** Supplied passage **
*** Block opens ***
Project Description:
Our client is a Fortune 500 market leader in insurance and financial services. We are assembling a global SRE team to provide 24/7, round-the-clock system reliability coverage for the client’s application and data infrastructure hosted on Microsoft Azure.
Experience 8+ years
Key Skills: Couchbase, Azure, Kubernetes, Terraform, Ansible, GitHub, Bitbucket and Python
Responsibilities:
• Provide Level 2.5/3 support to monitor applications.
• Troubleshoot production incidents in real-time and proactively identify system anomalies.
• Lead root cause investigations, work with Application/Microsoft, and put closure to the observed issues in applications.
• Monitor database and take care of disk persistence, data replication, live cluster reconfiguration, rebalancing, and multitenancy with data partitioning.
• Work with senior engineering and testing team members to build tools and testing strategies for problem prevention, detection, and chaos testing.
• Manage the applications deployed in Kubernetes environments and take care of scalability, replication, modularity, and other benefits offered.
• Monitor the application performance and make sure that needed security standards are implemented and there is no breach of set standards.
• Design, develop, ship, and motivate the creation of software and systems to increase product reliability and organizational efficiency.
*** Block closes ***
** Activity **
According to the job description for the SRE team, how much experience is required?

** Dataset records **
*** Block opens ***
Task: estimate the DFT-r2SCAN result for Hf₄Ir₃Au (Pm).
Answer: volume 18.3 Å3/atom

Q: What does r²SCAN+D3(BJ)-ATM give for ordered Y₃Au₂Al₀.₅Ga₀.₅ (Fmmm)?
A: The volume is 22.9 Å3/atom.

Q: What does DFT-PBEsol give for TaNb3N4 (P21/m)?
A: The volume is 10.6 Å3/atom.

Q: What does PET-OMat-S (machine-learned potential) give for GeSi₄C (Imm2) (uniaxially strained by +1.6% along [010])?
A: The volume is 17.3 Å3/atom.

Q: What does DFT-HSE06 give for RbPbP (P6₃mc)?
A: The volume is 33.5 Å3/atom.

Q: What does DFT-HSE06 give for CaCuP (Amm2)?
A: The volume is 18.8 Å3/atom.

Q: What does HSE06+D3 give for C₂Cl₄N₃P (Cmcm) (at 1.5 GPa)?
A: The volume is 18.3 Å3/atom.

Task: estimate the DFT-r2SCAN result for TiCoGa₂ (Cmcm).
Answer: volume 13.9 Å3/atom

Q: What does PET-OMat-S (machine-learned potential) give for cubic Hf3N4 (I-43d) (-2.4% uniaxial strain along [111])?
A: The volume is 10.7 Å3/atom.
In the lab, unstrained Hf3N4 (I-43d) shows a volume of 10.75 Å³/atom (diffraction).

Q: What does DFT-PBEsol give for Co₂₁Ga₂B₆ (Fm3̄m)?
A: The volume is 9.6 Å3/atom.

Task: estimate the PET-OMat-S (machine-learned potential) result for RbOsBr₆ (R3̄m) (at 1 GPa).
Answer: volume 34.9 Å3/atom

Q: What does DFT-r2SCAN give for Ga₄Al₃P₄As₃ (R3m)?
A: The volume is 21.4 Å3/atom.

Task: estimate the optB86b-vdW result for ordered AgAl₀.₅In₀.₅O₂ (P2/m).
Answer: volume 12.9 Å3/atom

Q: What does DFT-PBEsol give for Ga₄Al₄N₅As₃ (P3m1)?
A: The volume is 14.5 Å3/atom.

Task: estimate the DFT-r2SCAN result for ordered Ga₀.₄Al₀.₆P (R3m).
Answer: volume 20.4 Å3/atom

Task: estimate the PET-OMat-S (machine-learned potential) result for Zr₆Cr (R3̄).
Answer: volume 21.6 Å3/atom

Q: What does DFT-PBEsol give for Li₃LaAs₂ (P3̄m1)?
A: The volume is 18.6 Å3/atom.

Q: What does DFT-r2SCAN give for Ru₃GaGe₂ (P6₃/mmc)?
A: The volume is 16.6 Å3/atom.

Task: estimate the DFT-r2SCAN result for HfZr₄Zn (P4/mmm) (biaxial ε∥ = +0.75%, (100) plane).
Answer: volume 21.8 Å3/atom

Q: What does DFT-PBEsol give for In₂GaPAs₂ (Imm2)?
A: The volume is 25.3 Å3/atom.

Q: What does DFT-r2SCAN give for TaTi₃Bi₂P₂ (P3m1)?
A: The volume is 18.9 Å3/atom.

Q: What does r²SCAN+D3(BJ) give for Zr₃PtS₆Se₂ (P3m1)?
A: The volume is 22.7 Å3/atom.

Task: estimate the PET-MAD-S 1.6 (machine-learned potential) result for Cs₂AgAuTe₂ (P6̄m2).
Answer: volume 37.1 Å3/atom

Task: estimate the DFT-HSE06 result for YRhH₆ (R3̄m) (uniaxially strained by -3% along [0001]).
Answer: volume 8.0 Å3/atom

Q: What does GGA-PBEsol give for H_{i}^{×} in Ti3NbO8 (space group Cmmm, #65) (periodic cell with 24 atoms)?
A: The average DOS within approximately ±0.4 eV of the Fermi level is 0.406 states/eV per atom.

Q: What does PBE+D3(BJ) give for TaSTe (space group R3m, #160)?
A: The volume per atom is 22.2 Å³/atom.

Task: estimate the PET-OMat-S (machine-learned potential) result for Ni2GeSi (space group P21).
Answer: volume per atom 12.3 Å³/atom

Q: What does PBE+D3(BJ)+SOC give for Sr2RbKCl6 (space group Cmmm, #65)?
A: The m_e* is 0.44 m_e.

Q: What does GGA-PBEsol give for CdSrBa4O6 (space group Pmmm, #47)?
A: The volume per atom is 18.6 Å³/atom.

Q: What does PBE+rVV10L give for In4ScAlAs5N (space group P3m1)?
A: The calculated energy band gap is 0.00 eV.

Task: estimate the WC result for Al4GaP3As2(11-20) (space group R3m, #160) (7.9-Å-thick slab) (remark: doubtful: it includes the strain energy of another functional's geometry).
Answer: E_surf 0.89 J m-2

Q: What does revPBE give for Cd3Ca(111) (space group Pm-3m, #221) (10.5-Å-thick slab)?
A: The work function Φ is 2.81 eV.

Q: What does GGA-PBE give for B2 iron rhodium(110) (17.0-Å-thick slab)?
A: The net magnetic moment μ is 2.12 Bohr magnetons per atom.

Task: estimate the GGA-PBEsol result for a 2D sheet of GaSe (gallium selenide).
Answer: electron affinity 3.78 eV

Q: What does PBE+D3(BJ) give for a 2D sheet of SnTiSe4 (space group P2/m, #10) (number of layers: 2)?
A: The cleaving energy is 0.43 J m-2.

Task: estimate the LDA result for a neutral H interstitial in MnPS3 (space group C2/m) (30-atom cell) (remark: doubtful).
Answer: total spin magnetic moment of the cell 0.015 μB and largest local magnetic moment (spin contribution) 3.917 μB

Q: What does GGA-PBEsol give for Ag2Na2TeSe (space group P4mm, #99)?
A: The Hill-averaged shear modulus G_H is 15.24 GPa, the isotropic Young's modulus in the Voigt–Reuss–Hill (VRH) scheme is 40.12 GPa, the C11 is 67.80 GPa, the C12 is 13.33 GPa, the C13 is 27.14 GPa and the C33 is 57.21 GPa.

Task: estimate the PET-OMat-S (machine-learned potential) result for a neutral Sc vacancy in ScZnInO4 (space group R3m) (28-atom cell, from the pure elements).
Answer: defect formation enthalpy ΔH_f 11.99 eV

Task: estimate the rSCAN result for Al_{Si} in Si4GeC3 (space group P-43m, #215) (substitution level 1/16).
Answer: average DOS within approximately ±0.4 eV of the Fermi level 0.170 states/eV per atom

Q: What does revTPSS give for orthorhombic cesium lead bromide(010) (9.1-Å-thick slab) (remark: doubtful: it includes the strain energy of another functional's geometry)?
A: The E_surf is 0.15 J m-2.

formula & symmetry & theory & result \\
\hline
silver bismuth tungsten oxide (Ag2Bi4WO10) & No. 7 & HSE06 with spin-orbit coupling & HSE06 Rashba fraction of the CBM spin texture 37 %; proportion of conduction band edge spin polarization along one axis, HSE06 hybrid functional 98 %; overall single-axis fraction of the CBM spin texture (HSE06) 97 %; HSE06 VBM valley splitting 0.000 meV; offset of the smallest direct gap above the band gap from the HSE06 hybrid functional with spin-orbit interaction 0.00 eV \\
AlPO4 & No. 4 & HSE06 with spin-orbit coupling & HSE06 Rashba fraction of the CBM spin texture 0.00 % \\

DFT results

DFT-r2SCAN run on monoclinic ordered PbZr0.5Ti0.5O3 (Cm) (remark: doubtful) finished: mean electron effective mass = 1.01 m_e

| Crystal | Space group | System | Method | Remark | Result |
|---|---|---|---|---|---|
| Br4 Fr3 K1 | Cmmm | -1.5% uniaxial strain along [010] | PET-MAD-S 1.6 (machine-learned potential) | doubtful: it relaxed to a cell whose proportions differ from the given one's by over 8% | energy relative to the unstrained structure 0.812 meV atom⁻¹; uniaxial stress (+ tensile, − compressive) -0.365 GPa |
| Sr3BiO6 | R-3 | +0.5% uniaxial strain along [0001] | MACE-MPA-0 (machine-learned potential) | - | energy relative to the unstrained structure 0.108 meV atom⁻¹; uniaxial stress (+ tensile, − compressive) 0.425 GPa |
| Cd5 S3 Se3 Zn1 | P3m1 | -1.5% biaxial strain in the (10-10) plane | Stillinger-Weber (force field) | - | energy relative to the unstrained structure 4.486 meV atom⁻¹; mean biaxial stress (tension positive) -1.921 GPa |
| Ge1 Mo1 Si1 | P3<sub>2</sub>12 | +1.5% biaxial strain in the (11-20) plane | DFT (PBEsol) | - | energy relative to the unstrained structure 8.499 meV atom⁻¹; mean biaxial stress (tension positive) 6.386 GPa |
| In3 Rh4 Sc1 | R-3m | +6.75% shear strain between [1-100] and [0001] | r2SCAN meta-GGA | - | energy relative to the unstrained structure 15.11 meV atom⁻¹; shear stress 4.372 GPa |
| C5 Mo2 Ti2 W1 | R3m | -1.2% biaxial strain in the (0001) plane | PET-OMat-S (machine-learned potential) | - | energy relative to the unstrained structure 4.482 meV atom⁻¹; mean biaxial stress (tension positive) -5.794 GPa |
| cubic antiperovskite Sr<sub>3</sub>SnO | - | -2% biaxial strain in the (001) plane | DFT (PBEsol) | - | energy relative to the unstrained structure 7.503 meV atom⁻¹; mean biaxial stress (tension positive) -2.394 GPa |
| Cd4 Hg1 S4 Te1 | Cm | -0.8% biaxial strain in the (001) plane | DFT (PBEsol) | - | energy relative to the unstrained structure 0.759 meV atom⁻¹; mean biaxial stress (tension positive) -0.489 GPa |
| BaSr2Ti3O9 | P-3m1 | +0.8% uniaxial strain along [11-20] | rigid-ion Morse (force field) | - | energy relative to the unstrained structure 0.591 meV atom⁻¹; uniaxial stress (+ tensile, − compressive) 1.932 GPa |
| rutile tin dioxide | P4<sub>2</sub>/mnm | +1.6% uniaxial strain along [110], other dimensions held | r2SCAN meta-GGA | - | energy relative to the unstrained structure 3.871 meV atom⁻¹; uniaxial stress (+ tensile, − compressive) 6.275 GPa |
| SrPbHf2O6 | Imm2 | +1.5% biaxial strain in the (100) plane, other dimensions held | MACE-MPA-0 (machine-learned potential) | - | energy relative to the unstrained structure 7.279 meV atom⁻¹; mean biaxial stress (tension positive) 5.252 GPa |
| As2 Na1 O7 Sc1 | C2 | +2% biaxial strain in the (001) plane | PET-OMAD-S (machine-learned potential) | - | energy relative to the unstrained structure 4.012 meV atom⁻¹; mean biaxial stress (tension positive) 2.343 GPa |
*** Block closes ***
** Task solution **
8+ years